Residents of Bel Air’s Fountain Glen neighborhood awoke Wednesday morning to discover fliers with anti-Semitic, white supremacist messages distributed throughout their subdivision.

“Deputies assigned to the Southern Precinct were called to the 1400 block of E. Banavie Terrace,” read a press release issued by Cristie Kahler, director of media and public relations for the Harford County Sheriff’s Office. “Upon arrival, [a] deputy met with a resident of the Fountain Glen neighborhood and observed several fliers that contained white supremacy literature.”

Although deputies canvassed the neighborhood, no suspects or witnesses were identified.

The fliers, which were packaged in plastic bags with rocks to prevent them from blowing away, were emblazoned with images of swastikas and read, “White man Are you sick and tired of the Jews destroying your country through mass immigration and degeneracy? Join us in the struggle for global white supremacy.”

Beneath the text was the URL for the Daily Stormer, a neo-Nazi website that the Southern Poverty Law Center has called “the top hate site in America.”

As of today, Kahler said no additional information about the matter is known, and there are currently no suspects.

In a statement, Howard Libit, executive director of the Baltimore Jewish Council, said, “We condemn acts of hate and divisiveness that target any members of our community. We encourage law enforcement to thoroughly investigate and are willing to provide any assistance that might be helpful.”

Kahler said the sheriff’s office will indeed continue to investigate the situation. “The next step is to utilize our community policing unit to work with neighborhood watch organizations,” she said. “When events like this occur, residents are the best sources. Please call law enforcement, even if you think of something in upcoming days. It’s hard to find the people responsible without witnesses.”

Rabbi Gila Colman Ruskin, spiritual leader of Temple Adas Shalom in Havre de Grace, said she first became aware of the matter on Wednesday when she saw a Facebook posting about it by a member of a local group called Indivisible Harford County. The group is a local affiliate of a national organization that provides training for community leaders striving to make political change in their communities.

“Someone had posted a photo of the flier and wrote, ‘This was on a driveway on my street.’ Others copied the post,’” said Rabbi Ruskin.

Upon learning about the fliers, she said her first thoughts were of residents of the neighborhood, especially several Temple Adas Shalom congregants who live there. “They must feel invaded to find something like that right in their neighborhood,” Rabbi Ruskin said.

Indeed, Temple Adas Shalom congregant and Fountain Glen resident Elizabeth Westendorf described the incident as “shocking.”

While Westendorf’s home wasn’t targeted, she said she knows two fellow congregants who live in the area and another neighbor who received fliers. “I have lived in this neighborhood for almost 20 years and have never had anything like that happen here,” she said.
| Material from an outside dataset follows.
Calculated properties

At the ωB97M-V//r²SCAN+rVV10 with a CCSD(T) cluster correction level, the reaction O-H* + AlEt3 → O-AlEt2* + C2H6 (AlEt3 = triethylaluminium) on methylated a-SiO₂ (SiOCH model) with 2.8 Si-CH₃ and 1.4 OH per nm² (1.45 nm² supercell) (remark: r2SCAN+rVV10 missed its lab check on barriers; one patch of a glass that a learned potential made; the slab may have a lower form) shows an E_TS relative to the separated reactants of -0.69 eV.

Westendorf described Fountain Glen as a neighborhood with a diverse population. She said she is perplexed why the neighborhood was a target for white supremacist literature.

Westendorf said she is pleased that people are expressing their feelings about the incident on social media, giving support to their neighbors, and that the story is being covered by the media.

Rabbi Ruskin said she believes the “anti-Semitic, anti-foreign” climate that emerged during and since the presidential election has caused people to feel “on edge and afraid.” She said her concerns recently prompted her to partner more frequently with Imam Sheikh Omar Baloch from Masjid Al Falaah mosque in Abingdon and Pastor Baron D. Young, spiritual leader of the St. James AME Church in Havre de Grace, to create interfaith programming for congregation members.

They plan to hold a “Call to the Covenant” program at which members of all the congregations will “pray for the spiritual health of the country” and educate attendees on the differences between mainstream Islam and Jihadi Islam.

“We all agree that this kind of rage and hatred has been here all along,” said Rabbi Ruskin. “It’s just that now, people feel emboldened to express it. Now that it’s out in the open, maybe we can begin to deal with it. At times like this, people turn to their religious traditions to give them guidance and inspiration.

“Now that we’re living in these times, I’m so glad we’ve formed.”